Any tips or experiences are welcome!
Ps: I know this information is probably all out there, but I thought a post in this community about it would be useful for others as well.
UPDATE: I ended up going with a regular old dual boot using Windows 10 iot LTSC - there’s a few games I wanted to run and a driver as well so I chose to install directly on hardware as opposed to a VM. I created the install media using Ventoy, and UNPLUGGED EVERY OTHER DRIVE during installation except the one Windows was supposed to come on. Afterwards I had to boot in with a live Linux USB (the nice thing about Ventoy is that you can write multiple ISOs to your USB so it came in handy) to manually install rEFInd onto the original EFI partition that my Linux install uses, then I just had to set up the correct boot order in UEFI and everything is working. I also had to removed around on the boot partition and with efibootmgr
to remove all traces of grub so things don’t get tangled up which was a bit scary but things are working perfectly now.
Is there a reason you need a dual book instance instead of a VM or even WINE?
Unless you need direct access to hardware and if you have enough RAM, you can probably avoid dual booting altogether.
I exhausted the WINE route, some games I want to play don’t work with Proton no matter how much you tweak (the first time I’m running into this in a few years) as well as some additional software. There’s also a driver I need to run that’s technically available on Linux but it’s a reverse engineered solution developed by one guy so who knows if it’s gonna keep working.
Dwarf Fortress runs fine in Linux.

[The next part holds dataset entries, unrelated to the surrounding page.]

Relaxed structures from a DFT study of O at the coincidence interface of Cu(111) with Al-terminated α-Al2O3(0001)

They can include metastable forms and reference structures, such as a clean host or a free molecule. Learned potentials proposed many of the starting structures, and made any amorphous part.

A slab (Al32Cu95O49), relaxed in r2SCAN with the first 29 atoms held:
176
Lattice="8.8491 2.1896 0 -6.3208 6.5688 0 0 0 36.88" pbc="T T F"
O 0.33 1.472 13.375
O -2.054 2.278 13.415
O 4.767 2.576 13.393
O 2.378 3.343 13.393
O -0.175 3.919 13.4
O -2.837 4.761 13.4
O 4.237 5.027 13.393
O -5.208 5.547 13.375
O 1.584 5.838 13.415
O -0.777 6.645 13.4
O -3.318 7.209 13.415
O 1.09 8.306 13.375
Al 1.89 1.812 13.943
Al 6.336 2.918 13.943
Al -1.263 5.108 13.944
Al 3.155 6.215 13.943
Cu -2.489 2.88 16.008
Cu 0.013 2.957 16.011
Cu -3.764 5.079 16.011
Cu 1.28 5.161 16.008
Cu -2.579 7.284 16.008
Cu -0.038 7.289 16.011
Cu 1.235 0.764 16.216
Cu 2.517 2.939 16.158
Cu 5.047 2.898 16.158
Cu 7.571 2.875 16.216
Cu 3.818 5.109 16.158
Cu 2.575 7.307 16.216
Cu -1.263 5.108 16.338
Al -3.159 3.283 6.5
Al 1.266 4.379 6.5
Al -6.319 6.568 6.5
Al -1.895 7.663 6.5
O -1.109 1.205 6.765
O 3.316 2.299 6.766
O 0.777 2.815 6.766
O -1.56 3.643 6.767
O 5.201 3.91 6.766
O -4.268 4.489 6.766
O 2.864 4.737 6.766
O 0.155 5.583 6.767
O -2.383 6.099 6.767
O -4.72 6.927 6.765
O 2.041 7.194 6.765
O -0.297 8.021 6.766
Al 1.898 1.824 7.717
Al 6.322 2.919 7.717
Al -1.263 5.108 7.72
Al 3.162 6.203 7.717
Al -0.631 2.554 7.954
Al 3.794 3.649 7.954
Al -3.791 5.838 7.954
Al 0.633 6.933 7.954
O 2.886 0.793 8.974
O 0.511 1.485 8.971
O 7.309 1.888 8.971
O 4.935 2.58 8.974
O 2.298 3.195 8.974
O -0.276 4.077 8.975
O 6.721 4.29 8.974
O -2.649 4.77 8.975
O 4.149 5.171 8.974
O 1.775 5.863 8.973
O -0.863 6.478 8.975
O 3.561 7.573 8.971
Al -3.159 3.284 9.878
Al 1.265 4.378 9.878
Al -6.319 6.568 9.872
Al -1.894 7.663 9.878
Al 1.899 1.825 10.303
Al 6.32 2.919 10.303
Al -1.263 5.108 10.305
Al 3.163 6.201 10.303
O -0.982 1.035 11.193
O 3.445 2.126 11.203
O 0.86 3.013 11.195
O -1.775 3.619 11.204
O 5.287 4.108 11.203
O -4.139 4.317 11.195
O 2.65 4.712 11.203
O 0.284 5.409 11.204
O -2.297 6.297 11.204
O -4.931 6.902 11.193
O 2.124 7.388 11.194
O -0.51 7.995 11.196
Al -0.633 2.554 12.204
Al 3.794 3.649 12.213
Al -3.79 5.84 12.204
Al 0.635 6.931 12.204
Al -6.319 6.568 12.437
Al 4.433 1.099 12.451
Al 1.267 4.37 12.451
Al 5.683 5.476 12.451
Cu -1.252 2.21 18.142
Cu -3.776 6.536 18.143
Cu 1.234 6.56 18.143
Cu 1.247 2.2 18.185
Cu 3.776 2.176 18.155
Cu 6.315 2.16 18.186
Cu -2.559 4.335 18.183
Cu 0.047 4.365 18.184
Cu 2.532 4.389 18.16
Cu 5.07 4.36 18.161
Cu -1.282 6.606 18.187
Cu 3.815 6.568 18.184
Cu 2.528 8.751 18.232
Cu 2.52 1.435 20.213
Cu -0.008 1.451 20.243
Cu 5.043 1.455 20.244
Cu -1.264 3.638 20.224
Cu 1.271 3.633 20.242
Cu 3.789 3.631 20.22
Cu 6.327 3.633 20.218
Cu -5.053 5.819 20.244
Cu -2.531 5.816 20.225
Cu -0.011 5.824 20.225
Cu 2.52 5.831 20.215
Cu 5.046 5.811 20.24
Cu 1.255 8.007 20.244
Cu 1.256 0.71 22.295
Cu -2.536 2.899 22.29
Cu -0.011 2.902 22.297
Cu 2.521 2.894 22.292
Cu 5.05 2.905 22.296
Cu 7.575 2.9 22.306
Cu -3.797 5.084 22.298
Cu -1.274 5.088 22.303
Cu 1.252 5.092 22.288
Cu 3.779 5.083 22.289
Cu -2.541 7.274 22.292
Cu -0.016 7.278 22.294
Cu 2.519 7.276 22.299
Cu 3.78 2.166 24.349
Cu -1.281 2.17 24.367
Cu 1.246 2.164 24.36
Cu 6.306 2.165 24.365
Cu -2.543 4.348 24.372
Cu -0.015 4.353 24.362
Cu 2.509 4.352 24.351
Cu 5.041 4.358 24.364
Cu -3.809 6.537 24.36
Cu -1.282 6.543 24.365
Cu 1.244 6.546 24.353
Cu 3.78 6.536 24.35
Cu 2.518 8.732 24.36
Cu -0.028 1.416 26.422
Cu 2.512 1.422 26.403
Cu 5.043 1.426 26.419
Cu -1.277 3.617 26.44
Cu 1.242 3.612 26.418
Cu 3.766 3.616 26.416
Cu 6.301 3.62 26.424
Cu -5.075 5.791 26.415
Cu -2.549 5.795 26.422
Cu -0.013 5.806 26.423
Cu 2.504 5.805 26.4
Cu 5.029 5.812 26.441
Cu 1.249 7.994 26.421
Cu -2.531 7.227 28.439
Cu 1.205 0.673 28.464
Cu -2.545 2.899 28.478
Cu -0.037 2.858 28.487
Cu 2.469 2.869 28.452
Cu 5.053 2.91 28.459
Cu 7.545 2.872 28.501
Cu 1.229 5.048 28.47
Cu -3.821 5.096 28.525
Cu -1.277 5.066 28.489
Cu 3.794 5.089 28.48
Cu 0.022 7.235 28.511
Cu 2.509 7.285 28.46
Cu 2.496 5.806 30.335
Cu 2.496 1.339 30.363
Cu 5.062 1.463 30.37
Cu 3.628 3.673 30.463
O 3.748 2.136 31.498

A slab (Al32Cu95O48), relaxed in r2SCAN with the first 29 atoms held:
175
Lattice="8.8491 2.1896 0 -6.3208 6.5688 0 0 0 36.88" pbc="T T F"
O 0.33 1.472 13.375
O -2.054 2.278 13.415
O 4.767 2.576 13.393
O 2.378 3.343 13.393
O -0.175 3.919 13.4
O -2.837 4.761 13.4
O 4.237 5.027 13.393
O -5.208 5.547 13.375
O 1.584 5.838 13.415
O -0.777 6.645 13.4
O -3.318 7.209 13.415
O 1.09 8.306 13.375
Al 1.89 1.812 13.943
Al 6.336 2.918 13.943
Al -1.263 5.108 13.944
Al 3.155 6.215 13.943
Cu -2.489 2.88 16.008
Cu 0.013 2.957 16.011
Cu -3.764 5.079 16.011
Cu 1.28 5.161 16.008
Cu -2.579 7.284 16.008
Cu -0.038 7.289 16.011
Cu 1.235 0.764 16.216
Cu 2.517 2.939 16.158
Cu 5.047 2.898 16.158
Cu 7.571 2.875 16.216
Cu 3.818 5.109 16.158
Cu 2.575 7.307 16.216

Are you telling me there are other video games?!?
If that scares you, don’t look too far behind the curtain on any open source project.
Fair point, xkcd was right https://xkcd.com/2347/
All my machines are running a distro maintained since 1993 by one guy who’s slowly running out of money.
But the beauty of open source is: If there’s demand for something, other devs will pick up the project, or develop a replacement.